Extreme price increases on most purchased products
Another product that often ends up in the shopping basket of Spaniards, is the banana. This has seen the second largest price increase. The difference between the price at the source and in the supermarket is 524%. The price rises from € 0.34 in the field to €2.20 in Spanish supermarkets, according to data from the Coordinator of Organisations of Farmers and Livestock Farmers (COAG).
For summer products such as watermelon and cantaloupe, the price farmers receive is 200% lower than what consumers pay later. This trend can also be seen in livestock farming. Veal has seen a price increase of 292%: while farmers in butcher shops receive 5.25€/kilo, consumers pay €20.59. In the same way, farmers sell a kilo of pork for €1.99, Spaniards have to pay 6.4 euros for it.

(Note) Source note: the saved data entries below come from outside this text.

Simulation summary

Calculations on gaseous WO2S (name: dioxosulfidotungsten) with PBE0-D3(BJ)//ωB97X-D3(BJ) (remark: not checked against measurements) yield a first vertical ionization energy of 9.83 eV, an ionization energy (adiabatic) of 9.55 eV, a vertical electron affinity (VEA) of 3.36 eV, an EA_ad of 3.59 eV and a vertical photodetachment energy of the anion of 4.17 eV.
With B2GP-PLYP-D3(BJ)//ωB97X-D3(BJ), we obtain for gaseous HfCl3(StBu) (name: (tert-butanethiolato)trichlorohafnium) (remark: not checked against measurements) a first vertical ionization energy of 9.32 eV, an ionization energy (adiabatic) of 8.91 eV, a vertical electron affinity (VEA) of 0.64 eV, an EA_ad of 0.96 eV and a vertical photodetachment energy of the anion of 1.55 eV.
Calculations on gaseous dioxane (name: 1,4-dioxane) with CCSD(T)//ωB97X-D3(BJ) yield a first vertical ionization energy of 9.43 eV and an ionization energy (adiabatic) of 9.04 eV.
With r²SCAN-D4//ωB97X-D3(BJ), we obtain for gaseous GaMe2(NHtBu) (name: (tert-butylamido)dimethylgallium) (remark: this method's mean absolute error is over its lab check's limit) a first vertical ionization energy of 8.04 eV.
With B2GP-PLYP-D3(BJ)//ωB97X-D3(BJ), we obtain for gaseous InH(NH3) (name: amminehydridoindium) (remark: not checked against measurements) a first vertical ionization energy of 7.09 eV, an ionization energy (adiabatic) of 6.90 eV, an adiabatic EA (anion relaxes to weakly associated fragments) of 0.03 eV and a VDE (fragmented anion, loosely held together) of 0.35 eV.
With PBE0-D3(BJ)//ωB97X-D3(BJ), we obtain for gaseous AlMe2(StBu) (name: (tert-butanethiolato)dimethylaluminium) (remark: not checked against measurements) a first vertical ionization energy of 8.65 eV, an ionization energy (adiabatic) of 8.08 eV, an EA_ad of 0.25 eV and a vertical photodetachment energy of the anion of 1.20 eV.
With CCSD(T)//ωB97X-D3(BJ), we obtain for gaseous SiH3(StBu) (name: (tert-butanethiolato)silane) (remark: not checked against measurements) a first vertical ionization energy of 8.99 eV and an ionization energy (adiabatic) of 8.69 eV.
With B2GP-PLYP-D3(BJ)//ωB97X-D3(BJ), we obtain for gaseous Fe(CO)4(NCMe) (name: (acetonitrile)tetracarbonyliron) (remark: not checked against measurements; the double hybrid and the other functionals disagree) a first vertical ionization energy of 8.57 eV and an ionization energy (adiabatic) of 7.98 eV.
Calculations on gaseous CrMe (name: methylchromium) with ωB97M-V//ωB97X-D3(BJ) (remark: not checked against measurements) yield a first vertical ionization energy of 7.20 eV, an ionization energy (adiabatic) of 7.16 eV, a vertical electron affinity (VEA) of 0.49 eV, an EA_ad of 0.52 eV and a vertical photodetachment energy of the anion of 0.52 eV.
With CCSD(T)//ωB97X-D3(BJ), we obtain for gaseous CF2=CFCH=CH2 (name: 1,1,2-trifluoro-1,3-butadiene) a first vertical ionization energy of 9.46 eV, an ionization energy (adiabatic) of 9.06 eV and an EA_ad of -0.08 eV.
With ωB97M-V//ωB97X-D3(BJ), we obtain for gaseous PtCp(OH) (name: (cyclopentadienyl)(hydroxo)platinum) (remark: not checked against measurements) a first vertical ionization energy of 8.11 eV, an ionization energy (adiabatic) of 7.34 eV, a vertical electron affinity (VEA) of 0.91 eV and an adiabatic electron affinity including structural rearrangement of the anion of 1.61 eV.
Calculations on gaseous YCl2(NCO) (name: dichloro(isocyanato)yttrium) with B2GP-PLYP-D3(BJ)//ωB97X-D3(BJ) (remark: not checked against measurements) yield a first vertical ionization energy of 11.04 eV, an ionization energy (adiabatic) of 10.43 eV, a vertical electron affinity (VEA) of 1.43 eV, an EA_ad of 1.57 eV and a vertical photodetachment energy of the anion of 1.77 eV.
With B2GP-PLYP-D3(BJ)//ωB97X-D3(BJ), we obtain for gaseous AlMe(NiPr2) (name: (diisopropylamido)(methyl)aluminium) (remark: not checked against measurements) a first vertical ionization energy of 6.77 eV, an ionization energy (adiabatic) of 5.50 eV, a vertical electron affinity (VEA) of 0.53 eV, an EA_ad of 0.88 eV and a vertical photodetachment energy of the anion of 1.18 eV.
Calculations on gaseous Cu(acac)(SMe2) (name: (acetylacetonato)(dimethyl sulfide)copper) with B2GP-PLYP-D3(BJ)//ωB97X-D3(BJ) (remark: not checked against measurements; the double hybrid and the other functionals disagree) yield a first vertical ionization energy of 8.09 eV and an ionization energy (adiabatic) of 7.38 eV.
With B2GP-PLYP-D3(BJ)//ωB97X-D3(BJ), we obtain for gaseous WH (name: tungsten monohydride) (remark: not checked against measurements; includes a large, rough spin-orbit shift) a first vertical ionization energy of 7.91 eV and an ionization energy (adiabatic) of 7.90 eV.
With PBE0-D3(BJ)//ωB97X-D3(BJ), we obtain for gaseous CI3 (name: triiodomethyl radical) (remark: not checked against measurements) a first vertical ionization energy of 7.49 eV, a vertical electron affinity (VEA) of 1.25 eV, an EA_ad of 2.32 eV and a vertical photodetachment energy of the anion of 3.04 eV.
With ωB97M-V//ωB97X-D3(BJ), we obtain for gaseous GeCl3(O2CH) (name: trichloro(formato)germane) (remark: not checked against measurements) a first vertical ionization energy of 11.30 eV, an ionization energy (adiabatic) of 10.46 eV, a vertical electron affinity (VEA) of 0.32 eV, an EA_ad of 1.95 eV and a vertical photodetachment energy of the anion of 3.72 eV.
With ωB97M-V//ωB97X-D3(BJ), we obtain for gaseous MgO (name: magnesium monoxide) (remark: not checked against measurements; spin-contaminated) a first vertical ionization energy of 7.58 eV, an ionization energy (adiabatic) of 7.56 eV and an EA_ad of 1.68 eV.
Calculations on gaseous CoF(NH2) (name: amidofluorocobalt) with CCSD(T)//ωB97X-D3(BJ) (remark: not checked against measurements) yield a first vertical ionization energy of 9.46 eV.
Calculations on gaseous SiH2I2 (name: diiodosilane) with B2GP-PLYP-D3(BJ)//ωB97X-D3(BJ) yield a first vertical ionization energy of 9.45 eV.
Calculations on gaseous GeF(dmamp) (name: (1-dimethylamino-2-methyl-2-propoxo)fluorogermanium) with B2GP-PLYP-D3(BJ)//ωB97X-D3(BJ) (remark: not checked against measurements) yield a first vertical ionization energy of 8.70 eV and an ionization energy (adiabatic) of 8.02 eV.
Calculations on gaseous Si(NH2)(OMe) (name: amido(methoxo)silicon) with PBE0-D3(BJ)//ωB97X-D3(BJ) (remark: not checked against measurements) yield a first vertical ionization energy of 8.75 eV and an ionization energy (adiabatic) of 8.21 eV.
With r²SCAN-D4//ωB97X-D3(BJ), we obtain for gaseous Ti(OEt) (name: ethoxotitanium) (remark: not checked against measurements; a ground state's spin is unsure) a first vertical ionization energy of 6.15 eV, an ionization energy (adiabatic) of 5.95 eV, a vertical electron affinity (VEA) of 0.52 eV and an EA_ad of 0.56 eV.
With r²SCAN-D4//ωB97X-D3(BJ), we obtain for gaseous SnClI3 (name: chlorotriiodotin) (remark: not checked against measurements) a first vertical ionization energy of 9.19 eV, an ionization energy (adiabatic) of 9.22 eV and an EA_ad of 2.92 eV.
Crystal & Method & Remark & Result \\
\hline
amorphous Hf54Bi28Si18 oxide & r2SCAN+rVV10 & a learned potential made the glass; this method failed its lab check; its conductivities tend to be low & vibrational thermal conductivity at 600 K in the Allen–Feldman model 0.753 W/m·K \\
a-In₀.₆₁Zn₀.₃₉O₁.₃₀₅ & r2SCAN+rVV10 & a learned potential made the glass; this method failed its lab check; its conductivities tend to be low & vibrational thermal conductivity at 600 K in the Allen–Feldman model 0.877 W/m·K \\
a-Al₀.₅₂Hf₀.₃₂Si₀.₁₆O₁.₄₉N₀.₁₇ & r2SCAN+rVV10 & a learned potential made the glass; this method failed its lab check; its conductivities tend to be low & vibrational thermal conductivity at 600 K in the Allen–Feldman model 1.10 W/m·K \\
amorphous Ta50Ti22Ge20Nb8 oxide & r2SCAN+rVV10 & a learned potential made the glass; this method failed its lab check; its conductivities tend to be low & vibrational thermal conductivity at 600 K in the Allen–Feldman model 0.794 W/m·K \\
a-Se₉₁Sb₉ & r2SCAN+rVV10 & a learned potential made the glass; this method failed its lab check; its conductivities tend to be low & vibrational thermal conductivity at 600 K in the Allen–Feldman model 0.135 W/m·K \\
a-S₅₀Sb₂₇Se₁₈Ge₅ & r2SCAN+rVV10 & a learned potential made the glass; this method failed its lab check; its conductivities tend to be low & vibrational thermal conductivity at 100 K in the Allen–Feldman model 0.151 W/m·K; vibrational thermal conductivity at 150 K in the Allen–Feldman model 0.163 W/m·K; vibrational thermal conductivity at 200 K in the Allen–Feldman model 0.168 W/m·K; vibrational thermal conductivity at 250 K in the Allen–Feldman model 0.171 W/m·K; vibrational thermal conductivity at 400 K in the Allen–Feldman model 0.175 W/m·K; vibrational thermal conductivity at 500 K in the Allen–Feldman model 0.176 W/m·K \\
amorphous BaO-doped HfO₂ (15 mol% BaO) & r2SCAN+rVV10 & a learned potential made the glass; this method failed its lab check; its conductivities tend to be low & vibrational thermal conductivity at 600 K in the Allen–Feldman model 0.827 W/m·K \\
a-HfO₂-SiO₂-La₂O₃ (molar ratio 56.5:34.8:8.7) & r2SCAN+rVV10 & a learned potential made the glass; this method failed its lab check; its conductivities tend to be low & vibrational thermal conductivity at 100 K in the Allen–Feldman model 0.337 W/m·K; vibrational thermal conductivity at 150 K in the Allen–Feldman model 0.455 W/m·K; vibrational thermal conductivity at 200 K in the Allen–Feldman model 0.542 W/m·K; vibrational thermal conductivity at 250 K in the Allen–Feldman model 0.605 W/m·K; vibrational thermal conductivity at 400 K in the Allen–Feldman model 0.711 W/m·K; vibrational thermal conductivity at 500 K in the Allen–Feldman model 0.746 W/m·K \\
a-ZrO₂-TiO₂-SiO₂ (30 mol% TiO₂ and 12 mol% SiO₂, balance ZrO₂) & r2SCAN+rVV10 & a learned potential made the glass; this method failed its lab check; its conductivities tend to be low & vibrational thermal conductivity at 100 K in the Allen–Feldman model 0.468 W/m·K; vibrational thermal conductivity at 150 K in the Allen–Feldman model 0.674 W/m·K; vibrational thermal conductivity at 200 K in the Allen–Feldman model 0.824 W/m·K; vibrational thermal conductivity at 250 K in the Allen–Feldman model 0.930 W/m·K; vibrational thermal conductivity at 400 K in the Allen–Feldman model 1.10 W/m·K; vibrational thermal conductivity at 500 K in the Allen–Feldman model 1.16 W/m·K \\
a-S₃₈Sb₂₇Ge₂₁As₁₄ & r2SCAN+rVV10 & a learned potential made the glass; this method failed its lab check; its conductivities tend to be low & vibrational thermal conductivity at 100 K in the Allen–Feldman model 0.153 W/m·K; vibrational thermal conductivity at 150 K in the Allen–Feldman model 0.166 W/m·K; vibrational thermal conductivity at 200 K in the Allen–Feldman model 0.171 W/m·K; vibrational thermal conductivity at 250 K in the Allen–Feldman model 0.174 W/m·K; vibrational thermal conductivity at 400 K in the Allen–Feldman model 0.177 W/m·K; vibrational thermal conductivity at 500 K in the Allen–Feldman model 0.178 W/m·K \\
a-Se₆₈Ge₁₆As₉P₇ & r2SCAN+rVV10 & a learned potential made the glass; this method failed its lab check; its conductivities tend to be low & vibrational thermal conductivity at 600 K in the Allen–Feldman model 0.144 W/m·K \\
a-ZrO₂-SiO₂-HfO₂ (29 mol% SiO₂ and 8 mol% HfO₂, balance ZrO₂) & r2SCAN+rVV10 & a learned potential made the glass; this method failed its lab check; its conductivities tend to be low & vibrational thermal conductivity at 600 K in the Allen–Feldman model 1.03 W/m·K \\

Farmers do not benefit from price increases
Although many Spaniards notice the higher prices in the supermarket, farmers and livestock farmers hardly benefit from this. The cost of agricultural products has increased more than six times from the price in the field to the retail price in the store. Moreover, the costs of animal products have increased almost four times.
Increased operating costs for farmers
Apart from the gap between cost and consumer prices described above, farmers operate in a context of general cost increases. This is due to the increase in the prices of fertilizers, pesticides, fuel and electricity. However, prices in the field have increased somewhat as a result, which has somewhat reduced the difference between the source and sales prices.
Distributors say they won’t raise prices much
“The major Spanish and European distributors do not apply the historical cost increases to their prices. We are their largest and safest suppliers. In a situation as complicated as this, we only ask for more sensitivity. A few euro cents more for the retail price of vegetables and fruit will not increase inflation, but will help save thousands of jobs,” said the Federation of Spanish Associations of Producers Exporters of Fruit, Vegetables, Flowers and Live Plants (Fepex).